The GLiClass framework also supports Reinforcement learning, you can start training models using it with just a couple of changes to your training script.

Load pretrained model

This step leaves unchanged

import torch
from gliclass import GLiClassModel
from transformers import AutoTokenizer

device = torch.device('cuda:0') if torch.cuda.is_available else torch.device('cpu')

model_name = "knowledgator/gliclass-small-v1.0"
model = GLiClassModel.from_pretrained(model_name)
tokenizer = AutoTokenizer.from_pretrained(model_name)

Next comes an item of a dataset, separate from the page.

monoclinic ZrO2 in P21/c, Cl on O's site, charge 0, spin 1/2, on the O site with 3 Zr at a mean 2.09 Å, about C1 symmetry, nucleus: Zr with 7 O at 2.06 to 2.30 Å, 5.58 Å from the atom with the most spin / r²SCAN on HSE06 geometries (remark: hardly checked against measurements for such a metal; the orbital term is left out, and may be large; the isotropic part lacks core polarization; in a test radical the isotropic part was over 25% off the all-electron value) / Zr-91 spin-dipolar hyperfine constant A_dip (A∥ = A_iso + 2A_dip): 0.35 MHz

Computed values

According to DFT (PBEsol), NaIn3As2Se2 in P-4m2 has a mass density of 4.763 g/cm³, an average nearest-neighbour interatomic distance of 2.651 Å, an a-axis lattice constant of 4.266 Å, a c of 12.94 Å and a mean bond length between the Na site and its 4 nearest neighbours of 2.847 Å.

Initialize RL training components

from transformers import AutoModelForSequenceClassification
from gliclass.pipeline import ZeroShotClassificationPipeline

# Value model for advantage estimation
value_model = AutoModelForSequenceClassification.from_pretrained(model.config.encoder_model_name, num_labels=1)
value_model.resize_token_embeddings(len(tokenizer))

# Reference model for baseline comparisons
refrence_model = GLiClassModel.from_pretrained(model_name) # for most cases you may use the same model as reference model
reference_tokenizer = AutoTokenizer.from_pretrained(model_name)
reference_pipe = ZeroShotClassificationPipeline(refrence_model, reference_tokenizer, 
                                                        classification_type='multi-label', 
                                                        progress_bar=False, device=device)

Define Dataset

This step leaves unchanged (same dataset format, but now requires AugmentationConfig)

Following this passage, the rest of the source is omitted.